Exploring the Dissociations between Overt and Covert Mechanisms of Spatial Attention and Inhibition of Return

MacLean, Gregory 14 June 2013 (has links)
Prompted by oculomotor theories of attention, the present experiments explore the role of saccade activation in the generation of two cueing effects: exogenous capture (Experiment 1) and inhibition of return (IOR; Experiment 2). Exogenous capture is shortlived and marked by faster responding toward recently stimulated locations, whereas the longer-lasting IOR manifests as slower responding toward those locations. Within each experiment, Group A performed in a dual-task in which on most trials a peripheral target had to be identified but infrequently a central arrow probe called for an eye movement instead, while for Group B the tasks were the same except saccade trials were frequent and target identification trials were infrequent.

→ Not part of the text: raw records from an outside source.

Relaxed structures: P63/mmc Zr(0001) on P-3m1 Sc2C(0001)

1 cell of Zr(0001) on 1 of Sc2C(0001), with [1-210] along [11-20]; the film is strained by +2.6% and +2.6% in the plane and −1.7% along its normal. The learned potential PET-MAD placed the film on the substrate, for up to three pairs of terminations. DFT then relaxed up to 6 Å on each side of the interface, with the rest of the substrate held and the rest of the film rigid, and the same atoms of each slab alone.

The slab of P-3m1 Sc2C(0001) alone (3 C and 6 Sc atoms), relaxed in r2SCAN+rVV10:
9
Lattice="3.3222 0 0 -1.6611 2.8771 0 0 0 26.88" pbc="T T F"
Sc 1.676 0.951 6.781
C -1.648 2.87 7.945
Sc 0.016 1.912 9.214
Sc 1.661 0.959 12.236
C 0 0 13.47
Sc 0 1.918 14.705
Sc 1.663 2.803 17.676
C 0 1.84 19.005
Sc 1.665 0.878 20.102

In Experiment 1, for group A uninformative cues captured attention as measured by faster digit identification at the cued location, an effect not accompanied by saccade activation. For group B, cues generated saccade activation without capturing attention. Thus saccade activation need not accompany exogenous covert capture, and covert capture need not accompany saccade activation. In Experiment 2, group A exhibited IOR which slowed digit identification, but did not affect saccadic responding, while Group B exhibited no IOR in either digit identification or eye movement trials. This finding provides converging evidence that IOR can be dichotomized into two forms; one which delays motor production itself (Evidenced amply elsewhere, e.g., Taylor & Klein, 2000) and another which delays responding by applying inhibition at a perceptual-motor interface which can operate in independence from its motoric cousin.